Hello,
At Wed, 29 Mar 2017 09:23:42 +0200, Michael Banck <michael.banck@credativ.de> wrote in
<1490772222.18436.14.camel@credativ.de>
> Hi,
>
> Am Mittwoch, den 29.03.2017, 15:22 +0900 schrieb Michael Paquier:
> > On Wed, Mar 29, 2017 at 3:56 AM, Fujii Masao <masao.fujii@gmail.com> wrote:
> > > If your need other information except START WAL LOCATION at the beginning of
> > > base backup and they are very useful for many third-party softwares,
> > > you can add them into that first result set.
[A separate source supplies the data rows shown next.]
Measured properties

Researchers measured GaAs (at 37100 nm, peak value, approximate) and found that its extinction coefficient is 12.

Researchers measured ZnS (F-43m, at 150 nm, cubic) and found that its extinction coefficient is 1.5.

Researchers measured As2Se3 (at 200000 nm, along c) and found that its extinction coefficient is 0.019.

Researchers measured Y2O3 (at 60 nm) and found that its extinction coefficient is 0.54.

| compound | melting point [°C], experimental |
|---|---|
| In2O3 (cubic) | 1913 |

Experimental results

Li2O (298.15 K) | experimental | heat capacity 54.18 J/(mol K)
BaO2 (298.15 K) | experimental | heat capacity 67.3 J/(mol K)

## BeO (bromellite)
Experimental results
formation enthalpy: -145.7 kcal/mol

## Ho2O3 (cubic, 298 K)
Experimental results
formation enthalpy: -449.5 kcal/mol

## LiH (298 K)
Experimental results
formation enthalpy: -21.6 kcal/mol

## Mg2SiO4 (forsterite, 298 K)
Experimental results
formation enthalpy: -520.4 kcal/mol

## MnF3 (298 K)
Experimental results
formation enthalpy: -256 kcal/mol

## NbBe2 (298 K)
Experimental results
formation enthalpy: -14.6 kcal/mol

## NaHSO4(H2O) (monoclinic)
Experimental results
formation enthalpy: -339.2 kcal/mol

## Na2S
Experimental results
formation enthalpy: -88.2 kcal/mol

## FeO (wustite, 298 K)
Experimental results
formation enthalpy: -63.7 kcal/mol

## BaSn3 (298 K)
Experimental results
formation enthalpy: -46.5 kcal/mol

## MnCO3 (crystalline)
Experimental results
formation enthalpy: -208.6 kcal/mol

## PbBr2 (3rd law analysis, 298.15 K)
Experimental results
formation enthalpy: -66.57 kcal/mol

## BeAl2O4 (298 K)
Experimental results
formation enthalpy: -549.4 kcal/mol

## N2H6SO4
Experimental results
formation enthalpy: -228.1 kcal/mol

## FeBr2 (298 K)
Experimental results
formation enthalpy: -59.5 kcal/mol

## Pr(IO3)3 (298 K)
Experimental results
formation enthalpy: -333.8 kcal/mol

When Bi0.36Pb0.64Sc0.36Ti0.64O3 (ceramic) is measured, the ferroelectric Curie temperature is 450 °C.
When PbTa2O6 (tungsten bronze) is measured, the ferroelectric Curie temperature is 260 °C.
Researchers measured Sr4NaLiNb10O30 (tungsten bronze) and found that its ferroelectric Curie temperature is 260 °C.
Researchers measured BaBi1.8Ce0.2Nb2O9 (ceramic) and found that its ferroelectric Curie temperature is 330 °C.
When AgNbO3 (ceramic, orthorhombic M1, ferroelectric M1 to antiferroelectric M2 transition, diffuse) is measured, the ferroelectric Curie temperature is 67 °C.
When LiTaO3 (R3c, stoichiometric composition) is measured, the ferroelectric Curie temperature is 680 °C.
Researchers measured BaBi5Ti4FeO18 (layer-structure oxide, approximate; ferroelectricity marked uncertain) and found that its ferroelectric Curie temperature is 570 °C.
When Pb(Mg0.3333Nb0.6667)0.7Ti0.3O3 is measured, the ferroelectric Curie temperature is 140 °C.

composition, source, value [ratio]
"Cu (Fm-3m): Maximum anisotropy of the surface free energy of Cu: ratio of the highest to the lowest surface energy over all face orientations, from the equilibrium shape of annealed crystallites", measured, 1.02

Task: give the experimental result for BaCl2.
Answer: density 3.9 g/cm³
Q: What superconducting temperature has been measured for YBa2Cu2.8Fe0.2O7.02 (polycrystal)?
A: 45 K.

Q: What superconducting temperature has been measured for PdH?
A: 9 K.

Q: What superconducting temperature has been measured for UPt3 (upper of two listed transitions)?
A: 0.52 K.

Q: What superconducting temperature has been measured for YBa2Cu3O7 (film, nominal O7-x, x not stated; 0.5 um film on buffered metal tape)?
A: 90 K.

Task: give the experimental result for Ga (γ).
Answer: superconducting temperature 7.5 K

Q: What superconducting temperature has been measured for YRh4B4?
A: 10.28 K.

Q: What superconducting temperature has been measured for Mo (film, ion-beam sputtered with Ar)?
A: 6.4 K.

Q: What superconducting temperature has been measured for Tb0.1Y0.9Ni2B2C?
A: 13.4 K.

Task: give the experimental result for YBa2Cu3O7 (polycrystal, oxygen slightly deficient).
Answer: superconducting temperature 90 K

Task: give the experimental result for Tl2Ba2CaCu2O8 (I4/mmm, approximate).
Answer: superconducting temperature 110 K

Task: give the experimental result for Bi2Pb0.3Sr2Ca2Cu2.8Co0.2O10.0965 (ceramic, Bi-2223, orthorhombic, nominal composition, sample 42% Bi-2223 with Bi-2212, zero resistance not reached).
Answer: superconducting temperature 101 K

Q: What superconducting temperature has been measured for Ta9Mo31W5Re35Ru20 (tetragonal)?
A: 5.7 K.

Q: What superconducting temperature has been measured for Tl2Ba2CaCu2O8 (ceramic, 2212, zero resistance)?
A: 105 K.

Q: What superconducting temperature has been measured for HgBa2Ca2Cu3O8 (P4/mmm, Hg-1223)?
A: 133 K.

Q: What superconducting temperature has been measured for Bi2.15Sr1.85CuO6 (oxygen annealed)?
A: 6.5 K.

Task: give the experimental result for SrTiO3 (optimally doped by reduction, approximate).
Answer: superconducting temperature 0.5 K

Task: give the experimental result for Hg0.8Mo0.2Ba2Ca2Cu3O8.4 (1223, as synthesised, midpoint, nominal composition).
Answer: superconducting temperature 124 K

Task: give the experimental result for Bi2Sr2Ca2Cu3O10 (approximate value).
Answer: superconducting temperature 115 K

Task: give the experimental result for Tl2Mo6Se6 (gamma-batch samples, approximate).
Answer: superconducting temperature 6.5 K

Q: What superconducting temperature has been measured for Ba0.5K0.5Fe2As2?
A: 36 K.

Q: What superconducting temperature has been measured for Nd1.84Ce0.16CuO4 (maximum Tc, optimal doping)?
A: 25 K.

Task: give the experimental result for FeSe (P4/nmm, β, PbO type, slight Fe excess).
Answer: superconducting temperature 8 K

Q: What superconducting temperature has been measured for TlBa2Ca4Cu5O13 (P4/mmm, highest Tc)?
A: 117 K.

Task: give the experimental result for YBa2Cu3O7 (film, 150 Å film).
Answer: superconducting temperature 85 K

The band-gap energy is 2.02 eV for K₄Hf₃Se₁₄, 3.7 eV for K₃GeS₃(OH)(H₂O), 2.2 eV for KSmGeSe₄ and 1.91 eV for KV₃O₈.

If you do this, you can
> > > retrieve them
> > > at the beginning even when WAL files are included in the backup.
> >
> > You mean in the result tuple of pg_start_backup(), right? Why not.
>
> The replication protocol chapter says: "When the backup is started, the
> server will first send two ordinary result sets, followed by one or more
> CopyResponse results. The first ordinary result set contains the
> starting position of the backup, in a single row with two columns."
>
> However, I don't think it is very obvious to users (or at least it is
> not to me) how to get at this from psql, if you want to script it. If I
> run something like 'psql "dbname=postgres replication=database" -c
> "BASE_BACKUP" "> foo', I seem to only get the tar file(s), unless I am
> missing something.
Interesting. The protocol documentation seems fine to me but
maybe the example is perplexing. psql always prints only the last
result set for a query. So your query resembling the example in
the page gives only unrecognizable dump.
A little modification to psql prints the follwing but anyway
modifying psql to handle BASE_BACKUP like this doesn't seem
reasonable.
$ psql "dbname=postgres replication=database port=5433" -c "BASE_BACKUP" | head recptr | tli
-----------+-----0/C000028 | 1
(1 row)
spcoid | spclocation | size
--------+-------------+------ | |
(1 row)
backup_labelgres0000000E)
CHECKPOINT LOCATION: 0/E000060
BACKUP METHOD: streamed
BACKUP FROM: master
START TIME: 2017-03-29 17:32:16 JST
LABEL: base backup
....
> The reason one might not want to run pg_basebackup directly is that this
> way one can pipe the output to an external program, e.g. to better
> compress it; this is not possible with pg_basebackup if you additional
> tablespaces.
>
> So I think that has some merit on its own.